### What you will do
Using the Form 10-Q excerpt, answer these short questions:
1. Which exhibit of the Form 10-K for the year ended December 31, 2000, is mentioned?
2. By what percentage did net income decrease in the three months ended September 30, 2001?
3. What did the decreased losses at the holding company result from?

### Text segment
Some of the matters discussed in this Form 10-Q, including the discussion in "Outlook", may contain forward-looking statements that are subject to certain risks, uncertainties and assumptions. Such forward-looking statements are intended to be identified in this document by the words "anticipate", "estimate", "objective", "possible", "potential" and similar expressions. Actual results may vary materially. Factors that could cause actual results to differ materially include, but are not limited to: general economic conditions, including their impact on capital expenditures; business conditions in the energy industry; competitive factors including the extent and timing of the entry of additional competition in the markets served by the Company; unusual weather; state and federal legislative and regulatory decisions and initiatives that affect cost and investment recovery, have an impact on rate structures and affect the speed and degree to which competition enters the Company's markets; and other risk factors listed in the Company's Form 10-K for the year ended December 31, 2000, including Exhibit 99.01 thereto and other factors described from time to time in the Company's reports to the Securities and Exchange Commission.
EARNINGS
Net income decreased $10.3 million or 9.6 percent in the three months ended September 30, 2001. Of the $10.3 million decrease, approximately $7.2 million was attributable to OG&E and $4.6 million was attributable to Enogex. These decreases were partially offset by decreased losses of approximately $1.5 million at the holding company. OG&E's decrease in earnings for the three months ended September 30, 2001, was primarily attributable to milder weather and increased operation and maintenance expenses. The decrease in earnings at Enogex for the three months ended September 30, 2001, was primarily attributable to poorer margins in the gas processing business, a loss in the energy marketing and trading business and to a one-time cost adjustment stemming from the 1999 Transok acquisition. The decreased losses at the holding company resulted from decreased other operation and maintenance costs.

### Data for review
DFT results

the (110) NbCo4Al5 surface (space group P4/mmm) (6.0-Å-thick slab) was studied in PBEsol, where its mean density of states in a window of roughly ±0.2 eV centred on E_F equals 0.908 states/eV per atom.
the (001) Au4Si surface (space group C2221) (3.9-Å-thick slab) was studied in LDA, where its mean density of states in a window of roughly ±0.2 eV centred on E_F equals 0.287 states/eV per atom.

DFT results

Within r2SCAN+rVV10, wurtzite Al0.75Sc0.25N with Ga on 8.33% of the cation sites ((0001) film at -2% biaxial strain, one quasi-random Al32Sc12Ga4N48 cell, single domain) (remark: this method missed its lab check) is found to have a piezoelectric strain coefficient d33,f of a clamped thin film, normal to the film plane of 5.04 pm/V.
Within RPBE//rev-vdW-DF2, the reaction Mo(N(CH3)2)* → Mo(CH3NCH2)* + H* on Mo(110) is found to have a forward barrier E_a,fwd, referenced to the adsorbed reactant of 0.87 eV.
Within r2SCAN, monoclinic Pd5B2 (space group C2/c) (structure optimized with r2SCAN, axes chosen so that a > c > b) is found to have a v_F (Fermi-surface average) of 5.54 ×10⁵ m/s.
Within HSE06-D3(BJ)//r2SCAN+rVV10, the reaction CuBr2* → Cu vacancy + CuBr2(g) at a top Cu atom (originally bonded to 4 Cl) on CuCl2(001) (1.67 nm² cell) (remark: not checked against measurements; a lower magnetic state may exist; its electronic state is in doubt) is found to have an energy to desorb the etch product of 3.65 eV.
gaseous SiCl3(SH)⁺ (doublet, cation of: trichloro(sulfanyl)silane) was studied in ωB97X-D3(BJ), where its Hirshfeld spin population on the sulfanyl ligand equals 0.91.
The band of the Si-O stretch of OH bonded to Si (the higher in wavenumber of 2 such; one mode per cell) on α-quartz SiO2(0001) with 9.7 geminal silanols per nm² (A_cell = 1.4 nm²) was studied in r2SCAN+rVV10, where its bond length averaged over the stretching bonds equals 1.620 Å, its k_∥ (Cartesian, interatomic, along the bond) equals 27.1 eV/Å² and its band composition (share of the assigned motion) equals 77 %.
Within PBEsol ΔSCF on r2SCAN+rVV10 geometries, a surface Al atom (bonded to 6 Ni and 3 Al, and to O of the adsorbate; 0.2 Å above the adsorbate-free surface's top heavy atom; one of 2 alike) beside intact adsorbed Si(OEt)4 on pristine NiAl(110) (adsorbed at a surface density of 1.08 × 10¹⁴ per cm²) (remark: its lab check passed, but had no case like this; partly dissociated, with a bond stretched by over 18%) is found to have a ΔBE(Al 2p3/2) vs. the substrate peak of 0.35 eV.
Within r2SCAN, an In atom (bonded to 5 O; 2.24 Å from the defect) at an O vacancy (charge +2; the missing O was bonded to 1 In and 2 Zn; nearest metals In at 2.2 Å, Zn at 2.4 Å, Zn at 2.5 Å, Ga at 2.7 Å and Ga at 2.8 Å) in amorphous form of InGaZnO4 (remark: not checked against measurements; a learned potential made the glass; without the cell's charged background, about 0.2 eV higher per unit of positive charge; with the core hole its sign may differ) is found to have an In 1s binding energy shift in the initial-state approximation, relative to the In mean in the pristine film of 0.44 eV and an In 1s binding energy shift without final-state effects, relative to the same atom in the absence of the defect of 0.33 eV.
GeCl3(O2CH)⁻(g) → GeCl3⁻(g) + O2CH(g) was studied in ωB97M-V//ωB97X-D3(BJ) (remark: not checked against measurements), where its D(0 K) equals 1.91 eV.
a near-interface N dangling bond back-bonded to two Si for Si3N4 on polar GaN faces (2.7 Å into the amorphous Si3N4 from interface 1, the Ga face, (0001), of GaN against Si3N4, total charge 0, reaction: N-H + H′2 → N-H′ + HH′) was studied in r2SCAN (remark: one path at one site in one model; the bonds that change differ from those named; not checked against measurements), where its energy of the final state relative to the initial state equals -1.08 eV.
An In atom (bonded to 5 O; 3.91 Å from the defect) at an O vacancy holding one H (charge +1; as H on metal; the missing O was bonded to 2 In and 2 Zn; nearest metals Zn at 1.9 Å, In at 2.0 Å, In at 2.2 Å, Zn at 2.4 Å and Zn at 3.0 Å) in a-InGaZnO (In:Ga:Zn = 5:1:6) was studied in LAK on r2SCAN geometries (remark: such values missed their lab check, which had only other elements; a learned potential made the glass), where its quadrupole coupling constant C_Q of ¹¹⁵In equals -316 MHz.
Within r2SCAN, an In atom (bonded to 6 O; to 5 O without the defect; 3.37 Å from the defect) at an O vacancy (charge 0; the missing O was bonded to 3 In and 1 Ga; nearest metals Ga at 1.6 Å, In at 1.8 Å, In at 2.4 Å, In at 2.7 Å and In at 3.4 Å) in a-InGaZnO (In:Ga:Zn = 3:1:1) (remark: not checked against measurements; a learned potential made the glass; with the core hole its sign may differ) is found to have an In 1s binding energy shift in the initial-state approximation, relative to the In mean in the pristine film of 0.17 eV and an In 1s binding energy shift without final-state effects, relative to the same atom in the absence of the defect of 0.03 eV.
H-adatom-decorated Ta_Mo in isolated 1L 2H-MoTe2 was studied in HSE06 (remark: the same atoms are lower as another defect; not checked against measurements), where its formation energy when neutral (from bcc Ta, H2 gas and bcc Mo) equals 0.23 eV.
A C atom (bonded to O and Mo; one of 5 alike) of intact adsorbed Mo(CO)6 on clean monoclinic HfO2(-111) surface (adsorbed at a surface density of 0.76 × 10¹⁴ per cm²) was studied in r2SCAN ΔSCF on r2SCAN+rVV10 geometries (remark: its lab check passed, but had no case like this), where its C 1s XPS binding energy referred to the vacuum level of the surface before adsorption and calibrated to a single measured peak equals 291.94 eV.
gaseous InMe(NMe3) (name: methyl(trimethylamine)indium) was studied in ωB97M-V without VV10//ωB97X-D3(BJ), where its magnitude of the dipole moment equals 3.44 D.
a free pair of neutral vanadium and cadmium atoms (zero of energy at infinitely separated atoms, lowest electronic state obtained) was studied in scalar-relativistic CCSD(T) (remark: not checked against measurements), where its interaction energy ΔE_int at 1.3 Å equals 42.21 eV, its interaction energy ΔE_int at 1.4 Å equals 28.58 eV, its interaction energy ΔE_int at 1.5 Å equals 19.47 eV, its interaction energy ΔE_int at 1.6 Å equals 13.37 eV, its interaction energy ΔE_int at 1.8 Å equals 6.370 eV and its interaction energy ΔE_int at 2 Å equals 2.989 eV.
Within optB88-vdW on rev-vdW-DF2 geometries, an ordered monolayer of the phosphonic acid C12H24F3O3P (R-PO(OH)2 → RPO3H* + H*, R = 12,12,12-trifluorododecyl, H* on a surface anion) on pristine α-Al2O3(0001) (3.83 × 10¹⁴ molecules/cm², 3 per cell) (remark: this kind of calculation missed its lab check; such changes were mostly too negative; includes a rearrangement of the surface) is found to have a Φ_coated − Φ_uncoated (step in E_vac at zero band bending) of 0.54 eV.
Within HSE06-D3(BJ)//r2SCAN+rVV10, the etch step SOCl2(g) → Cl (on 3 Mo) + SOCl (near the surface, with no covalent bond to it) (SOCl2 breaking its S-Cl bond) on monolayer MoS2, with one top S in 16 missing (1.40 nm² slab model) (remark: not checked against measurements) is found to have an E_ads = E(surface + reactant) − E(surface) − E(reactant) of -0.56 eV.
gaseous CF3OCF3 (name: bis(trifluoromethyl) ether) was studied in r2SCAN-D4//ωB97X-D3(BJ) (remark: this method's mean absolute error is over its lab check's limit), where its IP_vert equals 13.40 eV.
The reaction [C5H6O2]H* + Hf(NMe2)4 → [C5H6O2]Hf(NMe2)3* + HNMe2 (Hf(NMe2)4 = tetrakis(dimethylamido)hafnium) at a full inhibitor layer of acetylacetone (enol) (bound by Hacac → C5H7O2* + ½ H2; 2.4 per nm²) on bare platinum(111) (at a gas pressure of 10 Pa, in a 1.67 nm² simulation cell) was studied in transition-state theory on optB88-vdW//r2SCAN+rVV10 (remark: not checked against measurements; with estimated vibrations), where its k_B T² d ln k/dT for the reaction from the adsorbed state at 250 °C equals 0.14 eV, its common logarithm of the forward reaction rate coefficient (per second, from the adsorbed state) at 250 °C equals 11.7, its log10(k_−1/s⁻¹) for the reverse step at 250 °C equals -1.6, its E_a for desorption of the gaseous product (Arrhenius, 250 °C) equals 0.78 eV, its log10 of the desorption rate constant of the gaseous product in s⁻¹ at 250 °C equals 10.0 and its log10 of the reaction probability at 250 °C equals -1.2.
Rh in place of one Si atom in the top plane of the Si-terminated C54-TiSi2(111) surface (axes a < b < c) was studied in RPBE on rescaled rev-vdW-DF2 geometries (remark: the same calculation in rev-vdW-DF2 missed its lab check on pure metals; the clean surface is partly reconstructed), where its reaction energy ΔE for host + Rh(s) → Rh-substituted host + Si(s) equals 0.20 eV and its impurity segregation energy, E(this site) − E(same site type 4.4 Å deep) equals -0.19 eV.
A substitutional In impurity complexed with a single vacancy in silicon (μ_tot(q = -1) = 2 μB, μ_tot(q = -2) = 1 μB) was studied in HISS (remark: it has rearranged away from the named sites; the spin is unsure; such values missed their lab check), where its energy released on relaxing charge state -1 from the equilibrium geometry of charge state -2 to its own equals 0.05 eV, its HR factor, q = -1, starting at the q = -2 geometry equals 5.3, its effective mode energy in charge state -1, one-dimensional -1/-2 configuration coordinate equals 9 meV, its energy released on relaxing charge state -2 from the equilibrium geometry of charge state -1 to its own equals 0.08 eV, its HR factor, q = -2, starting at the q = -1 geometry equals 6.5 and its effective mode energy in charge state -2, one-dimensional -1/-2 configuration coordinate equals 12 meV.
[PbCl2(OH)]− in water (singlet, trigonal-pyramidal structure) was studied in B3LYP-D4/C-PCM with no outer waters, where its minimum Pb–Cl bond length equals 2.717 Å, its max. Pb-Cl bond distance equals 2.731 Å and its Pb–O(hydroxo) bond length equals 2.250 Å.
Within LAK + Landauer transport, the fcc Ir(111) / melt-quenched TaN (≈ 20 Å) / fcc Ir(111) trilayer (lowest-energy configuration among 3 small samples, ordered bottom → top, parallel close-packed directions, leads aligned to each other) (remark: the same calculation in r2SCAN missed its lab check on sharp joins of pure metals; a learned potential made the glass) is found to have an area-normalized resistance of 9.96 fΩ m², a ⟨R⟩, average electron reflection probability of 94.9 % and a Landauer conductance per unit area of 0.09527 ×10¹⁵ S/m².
* * *
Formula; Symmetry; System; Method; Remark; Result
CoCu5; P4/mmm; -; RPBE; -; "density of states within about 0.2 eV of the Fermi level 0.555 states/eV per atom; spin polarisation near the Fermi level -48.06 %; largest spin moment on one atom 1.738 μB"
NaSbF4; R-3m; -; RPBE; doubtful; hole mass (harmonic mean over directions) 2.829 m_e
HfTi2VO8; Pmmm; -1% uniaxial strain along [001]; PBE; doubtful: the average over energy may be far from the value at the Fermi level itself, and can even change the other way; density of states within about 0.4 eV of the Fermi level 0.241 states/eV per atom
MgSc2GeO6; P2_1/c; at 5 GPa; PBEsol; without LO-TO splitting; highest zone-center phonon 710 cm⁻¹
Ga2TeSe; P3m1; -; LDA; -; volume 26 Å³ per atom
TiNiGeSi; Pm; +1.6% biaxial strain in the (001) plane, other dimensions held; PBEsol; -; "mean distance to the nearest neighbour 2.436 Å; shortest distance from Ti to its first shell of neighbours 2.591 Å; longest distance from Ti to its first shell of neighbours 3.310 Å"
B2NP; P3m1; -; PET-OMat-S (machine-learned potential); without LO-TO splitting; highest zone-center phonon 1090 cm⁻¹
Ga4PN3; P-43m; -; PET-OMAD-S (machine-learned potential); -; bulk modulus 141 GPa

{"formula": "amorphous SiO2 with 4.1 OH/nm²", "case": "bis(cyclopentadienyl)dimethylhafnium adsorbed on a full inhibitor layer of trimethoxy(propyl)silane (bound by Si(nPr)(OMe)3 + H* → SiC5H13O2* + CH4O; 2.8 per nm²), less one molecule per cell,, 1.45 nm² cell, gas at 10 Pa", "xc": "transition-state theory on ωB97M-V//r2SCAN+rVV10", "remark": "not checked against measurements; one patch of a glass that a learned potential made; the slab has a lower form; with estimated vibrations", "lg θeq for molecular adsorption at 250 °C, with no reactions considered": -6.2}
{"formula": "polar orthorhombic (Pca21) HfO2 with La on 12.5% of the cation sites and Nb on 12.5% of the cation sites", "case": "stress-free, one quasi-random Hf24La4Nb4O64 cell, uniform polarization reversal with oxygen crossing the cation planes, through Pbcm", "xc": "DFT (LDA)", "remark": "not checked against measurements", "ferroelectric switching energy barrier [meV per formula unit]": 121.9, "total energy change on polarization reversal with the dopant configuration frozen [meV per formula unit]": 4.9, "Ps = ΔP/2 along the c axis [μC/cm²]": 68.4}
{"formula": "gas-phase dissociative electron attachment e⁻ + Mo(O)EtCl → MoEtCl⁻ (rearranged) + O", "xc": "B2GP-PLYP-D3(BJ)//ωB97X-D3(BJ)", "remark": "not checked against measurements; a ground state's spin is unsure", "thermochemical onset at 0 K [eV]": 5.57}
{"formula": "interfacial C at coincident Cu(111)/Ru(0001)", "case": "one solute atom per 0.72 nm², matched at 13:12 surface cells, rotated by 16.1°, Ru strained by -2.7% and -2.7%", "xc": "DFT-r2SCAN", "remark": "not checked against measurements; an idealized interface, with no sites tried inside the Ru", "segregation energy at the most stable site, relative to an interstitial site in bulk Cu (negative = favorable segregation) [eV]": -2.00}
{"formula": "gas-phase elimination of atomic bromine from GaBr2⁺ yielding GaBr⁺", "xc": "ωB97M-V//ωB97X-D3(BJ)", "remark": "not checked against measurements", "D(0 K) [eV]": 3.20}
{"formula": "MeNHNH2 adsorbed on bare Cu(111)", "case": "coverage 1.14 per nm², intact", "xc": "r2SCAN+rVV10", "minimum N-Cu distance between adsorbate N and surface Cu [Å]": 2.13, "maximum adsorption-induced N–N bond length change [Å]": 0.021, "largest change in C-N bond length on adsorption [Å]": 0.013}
* * *
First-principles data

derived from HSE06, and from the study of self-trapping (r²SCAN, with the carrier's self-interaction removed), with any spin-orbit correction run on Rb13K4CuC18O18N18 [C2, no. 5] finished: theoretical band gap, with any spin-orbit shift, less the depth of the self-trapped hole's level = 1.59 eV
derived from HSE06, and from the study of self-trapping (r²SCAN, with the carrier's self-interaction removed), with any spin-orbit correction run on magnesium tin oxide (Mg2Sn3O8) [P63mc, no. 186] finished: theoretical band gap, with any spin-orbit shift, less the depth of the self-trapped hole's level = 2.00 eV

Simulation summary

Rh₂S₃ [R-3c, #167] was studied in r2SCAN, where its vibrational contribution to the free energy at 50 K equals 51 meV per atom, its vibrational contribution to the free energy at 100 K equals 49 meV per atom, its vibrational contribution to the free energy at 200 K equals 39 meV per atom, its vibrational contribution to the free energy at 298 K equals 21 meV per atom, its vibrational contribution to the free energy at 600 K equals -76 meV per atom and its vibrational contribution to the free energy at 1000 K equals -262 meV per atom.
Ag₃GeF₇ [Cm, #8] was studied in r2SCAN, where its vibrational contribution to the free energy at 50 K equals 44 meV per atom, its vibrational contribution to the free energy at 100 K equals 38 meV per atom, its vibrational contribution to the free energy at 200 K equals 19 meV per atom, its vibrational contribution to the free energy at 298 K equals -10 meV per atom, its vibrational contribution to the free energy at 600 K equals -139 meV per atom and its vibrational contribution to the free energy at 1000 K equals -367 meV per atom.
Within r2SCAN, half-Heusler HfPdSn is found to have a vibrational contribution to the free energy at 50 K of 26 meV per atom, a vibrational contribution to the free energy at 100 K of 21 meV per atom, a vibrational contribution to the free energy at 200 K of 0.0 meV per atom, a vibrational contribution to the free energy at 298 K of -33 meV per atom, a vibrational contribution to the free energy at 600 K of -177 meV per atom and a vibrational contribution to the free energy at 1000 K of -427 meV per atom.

### Answer space
1. Exhibit 99.01.
2. 9.6 percent.
3. Decreased other operation and maintenance costs.